The AliEn (ALICE Environment) file catalogue is a global unique namespace providing mapping between a UNIX-like logical name structure and the corresponding physical files distributed over 80 storage elements worldwide. Powerful search tools and hierarchical metadata information are integral parts of the system and are used by the Grid jobs as well as local users to store and access all files on the Grid storage elements. The catalogue has been in production since 2005 and over the past 11 years has grown to more than 2 billion logical file names. The backend is a set of distributed relational databases, ensuring smooth growth and fast access.
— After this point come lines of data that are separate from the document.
{"formula": "Th5CrPd4", "sg": "I4/mmm", "xc": "ML-r2SCAN+rVV10", "intraband plasma frequency [eV]": 4.16}
{"formula": "Ra3O", "sg": "Cmme", "xc": "ML-r2SCAN+rVV10", "intraband plasma frequency [eV]": 1.81}
{"formula": "VCo3Si", "sg": "Cmcm", "xc": "ML-r2SCAN", "intraband plasma frequency [eV]": 2.48}
{"formula": "orthorhombic YbPdGa2", "sg": "Cmcm, no. 63", "xc": "ML-r2SCAN", "intraband plasma frequency [eV]": 4.21}
{"formula": "monoclinic Y4Co2Sn5", "sg": "C2/m, no. 12", "xc": "ML-r2SCAN", "intraband plasma frequency [eV]": 2.04}
{"formula": "rhombohedral La2PtAl3", "sg": "R-3m, no. 166", "xc": "ML-r2SCAN", "intraband plasma frequency [eV]": 4.19}
{"formula": "orthorhombic Rh2Ni3PdP4", "sg": "Fddd, no. 70", "xc": "ML-r2SCAN", "intraband plasma frequency [eV]": 3.33}
{"formula": "orthorhombic Rh2SNiCu2Al3", "sg": "Amm2, no. 38", "xc": "ML-r2SCAN", "intraband plasma frequency [eV]": 3.69}
{"formula": "VIr2Cu", "sg": "Fm-3m", "xc": "ML-r2SCAN", "intraband plasma frequency [eV]": 3.27}
{"formula": "orthorhombic Ca3Y2LaTe6", "sg": "C2221, no. 20", "xc": "ML-r2SCAN+rVV10", "intraband plasma frequency [eV]": 3.00}
{"formula": "triclinic Ca2Pt2Sb", "sg": "P1, no. 1", "xc": "ML-r2SCAN", "intraband plasma frequency [eV]": 2.44}
{"formula": "orthorhombic La2OsB10", "sg": "Pbam, no. 55", "xc": "ML-r2SCAN", "intraband plasma frequency [eV]": 2.48}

Due to the anticipated fast future growth, we are looking for ways to enhance the performance and scalability by simplifying the catalogue schema while keeping the functionality intact. We investigated different backend solutions, such as distributed key value stores, as replacement for the relational database. This contribution covers the architectural changes in the system, together with the technology evaluation, benchmark results and conclusions.

---
Source: https://tomesphere.com/paper/1704.05272